The Tennessee Immigrants and Refugee Rights Coalition held their Gen 2.0 Youth Summit on April 15, hosting discussions and educational activities about activism and leadership for youth across the state. The event featured speakers from Vanderbilt’s chapters of Students Demand Action and March for Our Lives.
Speeches and workshop sessions
MFOL Judicial Advocacy Associate Brynn Jones, a junior, and MFOL National Organizer Ezri Tyler, a first-year, served as keynote speakers for the event. They discussed their experience organizing the April 3 walkout for gun reform legislation and how young activists have the power to influence legislation.
“Student voices matter because we have unique perspectives,” Jones said. “We have unique mobilizing power because of the communities that we’re involved in and the way that student networks kind of move not just across the community or school, but all states and regions.”
The summit included workshops and a job/internship fair to educate students on how to get involved and make their voices heard in their communities. Layla Ahmed (‘22), TIRRC’s civic engagement coordinator, described the youth summit as a space geared towards bringing together youth of color to teach them how they can participate in civil engagement efforts in Tennessee.
“Tennessee has the lowest voting rate in the country, and that rate is even lower for the Black and brown community,” Layla Ahmed told The Hustler. “We have a lot of communities who have not been encouraged and not been tapped into to participate in their democracy, so that’s what we’re trying to do with the youth summit.”
The summit also featured workshops centered around power-building, community and justice. Sophomore Sawan Ahmed attended one workshop regarding collective action in the face of adversity and another on climate justice. Ahmed said she learned that seemingly different people tend to have similar policy goals.

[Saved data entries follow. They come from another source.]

OH-terminated amorphous HfO2 (6.7 OH nm⁻²), Si atom (bonded to 4 Cl, and to 2 O of the surface) of intact adsorbed SiCl4, areal coverage of 0.84 per square nanometer by r²SCAN ΔSCF on r²SCAN+rVV10 geometries (remark: its lab check passed, but had no case like this; one small patch, and a learned potential made the glass; at best metastable, as a reacted form is lower) → binding energy E_b of the silicon 2p3/2 level with respect to the vacuum level of the surface without adsorbates (calibrated to one measured line) 107.71 eV
dried a-SiO2 with strained, exposed Si atoms and 1.4 free OH groups per nm², surface Si atom (bonded to 3 O, and to O of the adsorbate; 1.0 Å below the adsorbate-free surface's top heavy atom) beside reacted acetic acid (split into C2H3O2 (on Si) and H (on O)), areal coverage of 0.69 per square nanometer by PBEsol ΔSCF on r²SCAN+rVV10 geometries (remark: its lab check passed, but had no case like this; one small patch, and a learned potential made the glass; the surface is metastable, as it has a lower form; other products may be lower) → binding energy E_b of the silicon 2p3/2 level with respect to the vacuum level of the surface without adsorbates (calibrated to one measured line) 109.32 eV, ΔBE(Si 2p3/2) vs. the substrate peak 0.75 eV
bare Si(100), with buckled dimers (p(2×2)), surface Si atom (bonded to 3 Si, and to C of the adsorbate; 0.4 Å below the adsorbate-free surface's top heavy atom) beside intact adsorbed EtCOOH, coverage 0.85 per nm² by HSE06 ΔSCF on r²SCAN+rVV10 geometries → binding energy E_b of the silicon 2p3/2 level with respect to the vacuum level of the surface without adsorbates (calibrated to one measured line) 104.19 eV, ΔBE(Si 2p3/2) vs. the substrate peak -0.11 eV
(111) surface of iridium with 25% of its fcc hollows occupied by oxygen in a 2×2 superstructure, Si atom (bonded to 3 H and N; one of 3 alike) of intact adsorbed trisilylamine, areal coverage of 0.98 per square nanometer by PBEsol ΔSCF on r²SCAN+rVV10 geometries (remark: its lab check passed, but had no case like this; at best metastable, as a reacted form is lower) → binding energy E_b of the silicon 2p3/2 level with respect to the Fermi energy after calibration to one experimental line 100.49 eV
adsorbate-free CoSi2(111) cut to expose an intact Si-Co-Si sandwich layer, surface Si atom (bonded to 3 Co and Si, and to N of the adsorbate; 0.1 Å above the adsorbate-free surface's top heavy atom; one of 2 alike) beside intact adsorbed ZrCp(NMe2)3, areal coverage of 0.91 per square nanometer by r²SCAN ΔSCF on r²SCAN+rVV10 geometries (remark: its lab check passed, but had no case like this) → binding energy E_b of the silicon 2p3/2 level with respect to the Fermi energy after calibration to one experimental line 99.37 eV, ΔBE(Si 2p3/2) vs. the substrate peak -0.02 eV, initial-state component of the Si 2p3/2 binding energy shift with respect to the substrate line -0.05 eV, final-state component of the Si 2p3/2 CLS (referenced to the substrate line) 0.03 eV
Si0.5Ge0.5(100)-(2×1), with one H on each dimer atom, surface Si atom (bonded to Si and Ge, and to 2 F of the adsorbate; level with the adsorbate-free surface's top heavy atom) beside reacted SF6 (split into F4S (with no bond to the surface) and 2 × F (on Si)), coverage 0.82 per nm² by PBEsol ΔSCF on r²SCAN+rVV10 geometries (remark: its lab check passed, but had no case like this; one random arrangement of the alloy; other products may be lower) → binding energy E_b of the silicon 2p3/2 level with respect to the vacuum level of the surface without adsorbates (calibrated to one measured line) 106.10 eV, ΔBE(Si 2p3/2) vs. the substrate peak 2.02 eV
bare C54-TiSi2(001), surface Si atom (bonded to H, 2 Si and 4 Ti; level with the adsorbate-free surface's top heavy atom) beside adsorbed atomic H, coverage 0.64 per nm² by PBEsol ΔSCF on r²SCAN+rVV10 geometries (remark: its lab check passed, but had no case like this; the thin slab distorts; the surface is metastable, as it has a lower form) → binding energy E_b of the silicon 2p3/2 level with respect to the Fermi energy after calibration to one experimental line 99.63 eV, ΔBE(Si 2p3/2) vs. the substrate peak 0.48 eV
Ru(0001)-p(2×2)-O (θ = 1/4, hcp sites), Si atom (in ClHSi; bonded to H and Cl, and to O and 2 Ru of the surface) of reacted SiH3Cl (split into ClHSi (on O and Ru) and 2 × H (on Ru)), areal coverage of 0.99 per square nanometer by RPBE ΔSCF on r²SCAN+rVV10 geometries (remark: its lab check passed, but had no case like this; other products may be lower) → binding energy E_b of the silicon 2p3/2 level with respect to the Fermi energy after calibration to one experimental line 100.32 eV
clean RuAl(110) slab, Si atom (bonded to 2 H and 2 I) of intact adsorbed SiH2I2, areal coverage of 1.00 per square nanometer by RPBE ΔSCF on r²SCAN+rVV10 geometries (remark: its lab check passed, but had no case like this; at best metastable, as a reacted form is lower) → binding energy E_b of the silicon 2p3/2 level with respect to the Fermi energy after calibration to one experimental line 101.04 eV
bare NiSi(010), in the setting Pnma, whose b is the shortest axis, surface Si atom (bonded to 4 Ni and Si, and to F of the adsorbate; 0.1 Å above the adsorbate-free surface's top heavy atom; one of 2 alike) beside intact adsorbed MoF6, coverage 0.89 per nm² by RPBE ΔSCF on r²SCAN+rVV10 geometries (remark: its lab check passed, but had no case like this; the thin slab distorts; the surface is metastable, as it has a lower form; partly dissociated, with a bond stretched by over 18%; at best metastable, as a reacted form is lower) → binding energy E_b of the silicon 2p3/2 level with respect to the Fermi energy after calibration to one experimental line 100.24 eV, ΔBE(Si 2p3/2) vs. the substrate peak 0.56 eV
NH2- and NH-covered beta-phase Si3N4(0001) (6.0 and 6.0 per nm², respectively), Si atom (in C3H7Cl2Si; bonded to C and 2 Cl, and to N of the surface) of the adsorbed product of the step N-H* + Si(nPr)Cl3 → N-Si(nPr)Cl2* + HCl, areal coverage of 0.67 per square nanometer by r²SCAN ΔSCF on r²SCAN+rVV10 geometries (remark: its lab check passed, but had no case like this; the product may have lower forms) → binding energy E_b of the silicon 2p3/2 level with respect to the vacuum level of the surface without adsorbates (calibrated to one measured line) 106.33 eV, ΔBE(Si 2p3/2) vs. the substrate peak 1.66 eV, initial-state component of the Si 2p3/2 binding energy shift with respect to the substrate line 1.40 eV, final-state component of the Si 2p3/2 CLS (referenced to the substrate line) 0.26 eV
clean Rh(111) surface, Si atom (bonded to 3 Cl and Si; one of 2 alike) of intact adsorbed Si2Cl6, areal coverage of 1.01 per square nanometer by PBEsol ΔSCF on r²SCAN+rVV10 geometries (remark: its lab check passed, but had no case like this; at best metastable, as a reacted form is lower) → binding energy E_b of the silicon 2p3/2 level with respect to the Fermi energy after calibration to one experimental line 102.21 eV
clean Cu(111) surface, Si atom (in Cl5Si2; bonded to 2 Cl and Si, and to 3 Cu of the surface) of reacted Si2Cl6 (split into Cl5Si2 (on Cu) and Cl (on Cu)), areal coverage of 1.14 per square nanometer by r²SCAN ΔSCF on r²SCAN+rVV10 geometries (remark: its lab check passed, but had no case like this; other products may be lower) → binding energy E_b of the silicon 2p3/2 level with respect to the Fermi energy after calibration to one experimental line 100.96 eV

“You can be a woman and you can be Black, and each aspect of your identity has a different effect on your legislative [goals],” Sawan Ahmed said. “We have to keep in mind that people of color and minorities are [often] here for a common goal.”
Luis Mata, TIRRC policy coordinator and the instructor of the climate justice workshop, stressed the importance of including a conversation around climate when speaking to immigrant and refugee populations.

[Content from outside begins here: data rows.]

DFT results

formula	space group	system	theory	remark	substitution energy E<sub>sub</sub> [eV]
HfZrSi2	Amm2	Ga substituting for Si (next to 4 Hf, 2 Si and 3 Zr), 1 in 12	r2SCAN meta-GGA	-	0.24
trigonal Cd<sub>4</sub>Hg<sub>2</sub>S<sub>5</sub>Se	P3m1	Bi<sub>Hg</sub> (next to 1 S and 3 Se), 1-in-6 replacement	r2SCAN meta-GGA	doubtful	1.03
hexagonal-diamond Ge	P63/mmc	Ni substituting for Ge, 1 in 48	vdW-DF-cx	doubtful: it includes the strain energy of another functional's geometry	1.13
orthorhombic ZrAuGaSn	Pmmm	Tl<sub>Ga</sub>, 1-in-8 replacement	r2SCAN-L	doubtful: it includes the strain energy of another functional's geometry	0.93
cubic Zr<sub>4</sub>Co<sub>7</sub>Ge<sub>6</sub>	Im-3m	Fe<sub>Ge</sub>, 1-in-12 replacement	DFT (PBEsol)	-	2.06
Ag2CuPTe4	I-4, No. 82	Pd-for-Ag substitution (site 2 of 2), on 1 of 8 sublattice sites	optB88-vdW	doubtful: it includes the strain energy of another functional's geometry	0.05
orthorhombic BaCaMnTe<sub>3</sub>	Cmcm	Sb<sub>Te</sub> (6-fold site), 1-in-18 replacement	r2SCAN+rVV10	not the ground state; doubtful: it includes the strain energy of another functional's geometry	1.83
rhombohedral Ba<sub>2</sub>PtCuZn<sub>6</sub>	R-3m	Li<sub>Zn</sub>, 1-in-18 replacement	r2SCAN meta-GGA	-	0.10
trigonal Mg<sub>3</sub>Nb<sub>6</sub>O<sub>11</sub>	P-3m1	B<sub>O</sub> (next to 1 Mg and 3 Nb), 1-in-22 replacement	r2SCAN meta-GGA	-	7.25
monoclinic gadolinium tantalate	P2/c	Ru<sub>Ta</sub>, 1-in-4 replacement	DFT (PBEsol)	-	7.86
Ti<sub>3</sub>C<sub>2</sub>Si MAX phase	-	Sb<sub>Si</sub>, 1-in-8 replacement	vdW-DF3-opt1	doubtful: it includes the strain energy of another functional's geometry	0.46
rhombohedral Zr<sub>2</sub>ZnGa<sub>3</sub>	R-3m	Ti<sub>Zr</sub>, 1-in-8 replacement	HSE06 hybrid DFT	-	0.71
orthorhombic LaCrS<sub>3</sub>	Pnma	P<sub>S</sub> (next to 2 Cr), 1-in-24 replacement	BEEF-vdW	doubtful: it includes the strain energy of another functional's geometry	1.86
orthorhombic Ba<sub>2</sub>CuO<sub>3</sub>	Immm	Nb<sub>Cu</sub>, 1-in-5 replacement	HSE06 hybrid DFT	-	-4.37
orthorhombic TaRhP	Pnma	S<sub>P</sub>, 1-in-8 replacement	MACE-MPA-0 (machine-learned potential)	-	1.27
tetragonal LiAgAl<sub>2</sub>S<sub>4</sub>	I-4	As<sub>S</sub>, 1-in-16 replacement	r2SCAN+D3(BJ)-ATM	doubtful: it includes the strain energy of another functional's geometry	2.85
hexagonal ordered MoS<sub>0.5</sub>Te<sub>1.5</sub>	P-6m2	Nb<sub>Mo</sub> (site 1 of 3), 1-in-12 replacement	r2SCAN meta-GGA	doubtful: it includes the strain energy of another functional's geometry	-1.60
monoclinic PdSn<sub>4</sub>	C2/m	Pt<sub>Pd</sub>, 1-in-6 replacement	rev-vdW-DF2	doubtful: it includes the strain energy of another functional's geometry	-0.23
tetragonal Hf<sub>2</sub>NbPd<sub>9</sub>	P4/mmm	Mo<sub>Hf</sub>, 1-in-4 replacement	HSE06 hybrid DFT	-	3.02
monoclinic ordered InP<sub>0.5</sub>As<sub>0.25</sub>Sb<sub>0.25</sub>	Cm	Si<sub>P</sub> (site 3 of 4), 1-in-8 replacement	DFT (PBEsol)	-	1.33
rock-salt SrO	Fm-3m	Ag substituting for Sr, 1 in 16	HSE06 hybrid DFT	doubtful: it includes the strain energy of another functional's geometry	6.52
rhombohedral La<sub>6</sub>RuIr<sub>2</sub>Rh	R3	Y<sub>La</sub> (site 2 of 2), 1-in-18 replacement	MACE-MPA-0 (machine-learned potential)	-	0.01
tilasite (CaMgAsO<sub>4</sub>F)	-	Sb<sub>As</sub>, 1-in-4 replacement	DFT (PBEsol)	-	1.22
Zr5RuSb3	P63/mcm	Ge substituting for Sb, 1 in 12	rev-vdW-DF2	doubtful: it includes the strain energy of another functional's geometry	-0.27
tetragonal ordered Sn<sub>0.25</sub>Si<sub>0.75</sub>	P-4m2	Bi<sub>Sn</sub> (site 2 of 2), 1-in-6 replacement	HSE06 hybrid DFT	-	1.19
InGaN2	Pm	Pb substituting for In (site 2 of 3), 1 in 6	r2SCAN meta-GGA	-	2.36
B2 CoGa	-	Au<sub>Co</sub>, 1-in-16 replacement	rev-vdW-DF2	doubtful: it includes the strain energy of another functional's geometry	1.52
trigonal ordered AlP<sub>0.25</sub>As<sub>0.25</sub>Sb<sub>0.5</sub>	P3m1	In<sub>Al</sub> (next to 1 As and 3 Sb), 1-in-36 replacement	r2SCAN+D3(BJ)-ATM	-	0.48
cubic TiFe<sub>3</sub>C	Pm-3m	Hf<sub>Ti</sub>, 1-in-8 replacement	r2SCAN+rVV10	-	-0.06
C11b Ti<sub>2</sub>Pd	-	Mo<sub>Ti</sub>, 1-in-18 replacement	SCAN+rVV10	doubtful: it includes the strain energy of another functional's geometry	1.17
Hf2Zr4CN5	Pmmm	O substituting for N (site 1 of 3), 1 in 20	DFT (PBEsol)	-	-1.35
tetragonal tribarium silicate	I4/mcm	Na<sub>Ba</sub> (10-fold site), 1-in-12 replacement	r2SCAN meta-GGA	-	4.51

“Immigrants and refugees are among the people that face the worst impacts of climate [change], from inequitable disaster response to language inaccessibility [and] not being able to access resources because of immigration statuses,” Mata told The Hustler. “We need to make sure we are tying our climate fight to our migrant justice fight.”
Lipscomb sophomore Oliver Orellano, who was involved in the protests, asked Tyler and Jones about their experience and advice in facing lawmaker opposition and condescendence towards youth activists.

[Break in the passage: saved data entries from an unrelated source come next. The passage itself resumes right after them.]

When double perovskite Cs2NaBiF6 is calculated with PBEsol+D3(BJ), the hole mass (harmonic mean over directions) is 5.464 m_e.

We ran DFT-PBEsol on Sr4MgTi3O10 (space group Cm) and found that its energy of formation is -2.97 eV/atom.

We ran EAM (force field) on Ti<sub>4</sub>CoAl<sub>7</sub> (space group Imm2) and found that its shear modulus (Hill average) is 29.21 GPa and its Young's modulus (Hill average) is 77.24 GPa.

We ran PET-OMat-S (machine-learned potential) on AuBi3 (space group P4/mmm) and found that its volume is 33.3 Å³/atom.

When lithium iodide (space group Fm-3m) ((001)-plane biaxial strain: -3%) is calculated with DFT (LDA), the calculated smallest direct gap is 4.614 eV. In the lab, unstrained LiI (Fm-3m) shows a band gap of 6.0 eV.

When CdZnO2 (space group Cm) (P1 order with 54% unlike pairs) is calculated with DFT (LDA) (remark: doubtful: it includes the strain energy of another functional's geometry), the energy relative to the Cm order with 58% unlike pairs is 6.177 meV/atom.

When NbO8Ti2W (space group Imm2, No. 44) is calculated with PET-MAD-S 1.6 (machine-learned potential), the volume is 11.0 Å³/atom.

We ran DFT-PBE on Sr<sub>3</sub>P<sub>4</sub> (space group Fdd2) and found that its hole mass (harmonic mean over directions) is 1.220 m_e.

When NiCdSn<sub>8</sub> (space group C222) is calculated with DFT-PBEsol, the density of states within about 0.2 eV of the Fermi level is 0.477 states/eV per atom.

When ordered Sn<sub>0.25</sub>Ge<sub>0.75</sub> (space group P3m1) is calculated with PBE+D3(BJ) (remark: doubtful), the density of states within about 0.2 eV of the Fermi level is 0.082 states/eV per atom.

We ran DFT-PBE on ordered Rb<sub>0.5</sub>Li<sub>0.5</sub>S (space group P3m1) and found that its hole mass (harmonic mean over directions) is 1.456 m_e.

We ran DFT (LDA) on IrRh2Co9 (space group P-62m) (+2.25% biaxial strain in the (0001) plane, other dimensions held) (remark: doubtful: the average over energy may be far from the value at the Fermi level itself, and can even change the other way) and found that its density of states within about 0.4 eV of the Fermi level is 1.288 states/eV per atom.

We ran DFT-PBEsol on Co6Pd (space group C2/m) (+2.4% biaxial strain in the (001) plane, other dimensions held) (remark: doubtful) and found that its energy relative to the unstrained cell is 19.13 meV/atom.

We ran SevenNet-l3i5 (machine-learned potential) on HgMnSi (space group F-43m) (remark: not the ground state; without LO-TO splitting) and found that its top optical phonon is 171 cm-1.

We ran optB86b-vdW on RuPdSi<sub>2</sub> (space group P2<sub>1</sub>) (remark: doubtful: it includes the strain energy of another functional's geometry) and found that its energy of formation is -0.53 eV/atom.

We ran DFT-PBEsol on Cu6Hg3As4S12 (space group R3) and found that its mean electron mass is 0.09 m_e.

We ran PET-OMAD-S (machine-learned potential) on ordered Nb<sub>0.5</sub>Ta<sub>0.5</sub>Al<sub>3</sub> (space group C2/m) and found that its energy of formation is -0.36 eV/atom.

When Li<sub>2</sub>H<sub>2</sub>OS (space group Pm) is calculated with DFT-PBEsol, the mean electron mass is 0.77 m_e.

We ran SevenNet-l3i5 (machine-learned potential) on ScYSi<sub>2</sub>O<sub>7</sub> (space group C2) (fixed ScInSi<sub>2</sub>O<sub>7</sub> cell) and found that its lowest optical phonon at the zone centre (negative if imaginary) is 119.9 cm⁻¹.

We ran DFT-PBE on Ni4GeSi3 (space group Pm) and found that its lattice constant a is 5.250 Å, its lattice constant b is 3.375 Å, its lattice constant c is 5.693 Å, its density is 6.449 g/cm³, its mean distance to the nearest neighbour is 2.304 Å and its β of the conventional cell is 90.05 °.

We ran GFN1-xTB (tight binding) on titanium dioxide(B) (ε_[010] = +2%, uniaxial) (remark: doubtful) and found that its hole mass (harmonic mean over directions) is 4.344 m_e. In the lab, unstrained TiO2 (anatase, I41/amd) shows a hole mass of 0.8 m_e (298 K).

We ran PET-OMAD-S (machine-learned potential) on In<sub>2</sub>GaAlN<sub>4</sub> (space group Cm) (ε_[100] = +0.75%, uniaxial) and found that its energy relative to the unstrained cell is 0.444 meV/atom and its uniaxial stress, positive in tension is 1.457 GPa.

When molybdenum phosphide (space group P-6m2) is calculated with LAK, the energy of formation is -0.64 eV/atom.

When BaSn<sub>3</sub>O<sub>4</sub> (space group Cm) (fixed PbSn<sub>3</sub>O<sub>4</sub> cell) is calculated with rev-vdW-DF2, the mean distance to the nearest neighbour is 2.187 Å and the mean distance from the Ba site to its 4 nearest neighbours is 2.545 Å.

We ran PBE0 on Sn<sub>3</sub>SSe<sub>5</sub> (space group P3m1) and found that its calculated smallest direct gap is 2.167 eV. As measured, Sn3SSe5 (alloy, P-3m1) has an optical gap of 1.41 eV (300 K, piezoreflectance).

When wurtzite magnesium telluride ((0001)-plane biaxial strain: -1.5%) is calculated with HSE06@PBE, the calculated band gap is 3.29 eV. Experiment gives unstrained MgTe (β, wurtzite, P63mc) a band gap of 3.49 eV (direct).

We ran DFT-PBEsol on LiScSTe (space group Pmm2) ((001)-plane biaxial strain: -3%) and found that its calculated band gap is 0.00 eV.

When La<sub>2</sub>Ni<sub>8</sub>ZnGa (space group P-6m2) is calculated with DFT-r2SCAN, the energy of formation is -0.33 eV/atom.

When InGaSe2 (space group P4/mmm) is calculated with MACE-MPA-0 (machine-learned potential), the bulk modulus is 49 GPa.

We ran DFT-PBEsol on Co<sub>3</sub>Pd (space group Imm2) (ferromagnetic order) and found that its density of states within about 0.4 eV of the Fermi level is 1.009 states/eV per atom, its spin polarisation near the Fermi level is -69.17 % and its largest spin moment on one atom is 1.827 μB.

When ordered GaP<sub>0.8</sub>As<sub>0.2</sub> (space group R3m) (ε_[1-100] = +0.8%, uniaxial) is calculated with DFT-PBEsol (remark: doubtful), the mean electron mass is 0.19 m_e.

We ran GW (G0W0 from PBE) on Y<sub>3</sub>C<sub>2</sub>Br (space group P-3m1) ((0001)-plane biaxial strain: +1.5%) and found that its calculated band gap is 0.42 eV.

“I felt a little bit more reassured. They [lawmakers] want you to feel defeated, and they want you to feel hopeless, like you really are a naive young person who doesn’t know anything,” Orellano said to The Hustler. “But the reality of the matter is, like she [Jones] reiterated, we know more than anybody how all of these issues affect us at the end of the day.”
Reflections on the event
Ibtihal Cheko, a sophomore at Hume-Fogg High School, said that Jones’ and Tyler’s speech helped her realize the impact of her activism, especially after attending the protests.
“I went into it [the protests] thinking nothing was gonna change, but it actually did change a lot. It’s just motivating me to do more,” Cheko told The Hustler.
Cheko also attended the summit’s narrative writing workshop, where she said she learned about the importance of reflection, especially after the Covenant School shooting.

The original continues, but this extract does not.